Tax documents and digital records can accumulate to a nigh-unmanageable degree over the years. It comes as no surprise that individuals might wonder how long they should keep their tax records.
Those with particularly complex tax situations could find it hard to distinguish which tax documents are necessary and which are no longer relevant. The answer depends on the nature of each taxable transaction in one’s history.
Be aware of the period of limitations
The IRS-recommended timeframe for keeping tax records takes into consideration the amount of time you have to amend a return. This period of limitations can vary for each item in one’s tax history. In general, the IRS suggests keeping all records for at least three years. Some records may continue to be relevant for up to seven years, such as a claim for bad debt deduction.

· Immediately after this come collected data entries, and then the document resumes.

C54 RuAl2 by DFT-PBEsol (remark: without LO-TO splitting) => top optical phonon 470 cm-1
tetragonal Ru2GeSi (P4/mmm) by DFT-PBE (remark: without LO-TO splitting) => top optical phonon 392 cm-1
wurtzite ZnSe (P63mc), at 2 GPa by DFT-PBEsol (remark: without LO-TO splitting) => top optical phonon 225 cm-1; vs measured: ZnSe (zinc blende, F-43m) at ambient pressure: highest zone-centre phonon 205 cm⁻¹ (powder, 300 K, Raman scattering)
BN (F-43m), at 20 GPa by DFT-PBE (remark: without LO-TO splitting) => top optical phonon 1090 cm-1; vs measured: BN (zinc blende (cubic), F-43m) at ambient pressure: highest zone-centre phonon 1056 cm⁻¹ (Raman scattering)
rhombohedral RbO3Cl (R3m) by DFT-PBEsol (remark: without LO-TO splitting) => top optical phonon 899 cm-1
rhombohedral CdZnSSe (R3m) by PET-OMAD-S (machine-learned potential) (remark: without LO-TO splitting) => top optical phonon 276 cm-1
NaCl-type NaBr by rSCAN (remark: without LO-TO splitting) => top optical phonon 142 cm-1; vs measured: NaBr (Fm-3m): highest zone-centre phonon 135 cm⁻¹ (film, far-infrared transmission)
trigonal PtCuAl2 (P3m1) by DFT-r2SCAN (remark: without LO-TO splitting) => top optical phonon 375 cm-1
tetragonal Ti2VCN2 (I4/mmm) by DFT-r2SCAN (remark: without LO-TO splitting) => top optical phonon 692 cm-1
orthorhombic Ag3In (Pmm2) by PET-MAD-S 1.6 (machine-learned potential) (remark: without LO-TO splitting) => top optical phonon 157 cm-1
rhombohedral HfVWC2 (R3m) by DFT-PBEsol (remark: without LO-TO splitting) => top optical phonon 680 cm-1
tetragonal HfZrCO (P4/mmm) by DFT-PBEsol (remark: without LO-TO splitting) => top optical phonon 550 cm-1
tetragonal NbMo2 (I4/mmm) by DFT (LDA) (remark: without LO-TO splitting) => top optical phonon 265 cm-1
rhombohedral WTiN (R3m) by SevenNet-l3i5 (machine-learned potential) (remark: without LO-TO splitting) => top optical phonon 510 cm-1
SnSi7 (R3m) by DFT-PBEsol (remark: without LO-TO splitting) => top optical phonon 488 cm-1
trigonal NbRe2 (P-3m1) by DFT-r2SCAN (remark: without LO-TO splitting) => top optical phonon 240 cm-1
rock salt ZrC (Fm-3m), under 6 GPa pressure by DFT-PBEsol (remark: without LO-TO splitting) => top optical phonon 463 cm-1; vs measured: ZrC (Fm-3m) at ambient pressure: zone-centre TO phonon 13 THz (zone-centre optical mode, TO and LO not distinguished)
B2 LuAu (Pm-3m), (001) plane strained biaxially by +1.5% by DFT-PBEsol (remark: without LO-TO splitting) => top optical phonon 86 cm-1
hexagonal AuLi (P63/mmc) by DFT-r2SCAN (remark: without LO-TO splitting) => top optical phonon 336 cm-1
hexagonal TaB2, (11-20) biaxial strain, ε∥ = -3%, ε⊥ = 0 by PET-MAD-S 1.6 (machine-learned potential) (remark: without LO-TO splitting) => top optical phonon 932 cm-1
rhombohedral MgZnTe2 (R3m) by PET-OMAD-S (machine-learned potential) (remark: without LO-TO splitting) => top optical phonon 261 cm-1
hexagonal close-packed Re, (0001) biaxial strain, ε∥ = +2.4%, ε⊥ = 0 by DFT-r2SCAN (remark: without LO-TO splitting) => top optical phonon 100 cm-1
BaGa2H2 (P-3m1) by DFT-PBEsol (remark: without LO-TO splitting) => top optical phonon 1403 cm-1
monoclinic TaTiMo2 (P2/m) by EAM (force field) (remark: without LO-TO splitting) => top optical phonon 275 cm-1
trigonal HfTi2CN2 (P3m1) by PET-MAD-S 1.6 (machine-learned potential) (remark: without LO-TO splitting) => top optical phonon 630 cm-1
rhombohedral Y2C (R-3m), [0001] axis strained by +3%, remaining dimensions unchanged by DFT-r2SCAN (remark: without LO-TO splitting) => top optical phonon 394 cm-1
Ni3Si (Pm-3m), +1.6% uniaxial strain along [111] by GFN1-xTB (tight binding) (remark: without LO-TO splitting) => top optical phonon 161 cm-1
B2 AuMg by PET-OMAD-S (machine-learned potential) (remark: without LO-TO splitting) => top optical phonon 205 cm-1
tetragonal ScInAl2N4 (P4mm) by MACE-MPA-0+D3(BJ) (machine-learned potential) (remark: without LO-TO splitting) => top optical phonon 748 cm-1
rhombohedral RuAl6 (R-3) by DFT-PBEsol (remark: without LO-TO splitting) => top optical phonon 393 cm-1
tetragonal SrBe2N2 (I4/mcm) by DFT-PBEsol (remark: without LO-TO splitting) => top optical phonon 1050 cm-1
double perovskite Cs2AgAsBr6 by DFT-PBEsol (remark: without LO-TO splitting) => top optical phonon 172 cm-1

Other situations to consider
Unique tax situations, such as those arising from online sales, may require different considerations in regard to keeping records. As another exceptional example, tax documents pertaining to property should specifically remain on-hand until the expiration of the period of limitations for the year in which disposal of property takes place.
It is worth noting that important financial documents could bear importance in nontax situations as well. Even after the period of limitations expires for a given tax item, it is best to check that a record is not needed for other circumstances before disposal. Individuals with complex tax situations can consult with a tax lawyer to help understand the implications of keeping or discarding certain records.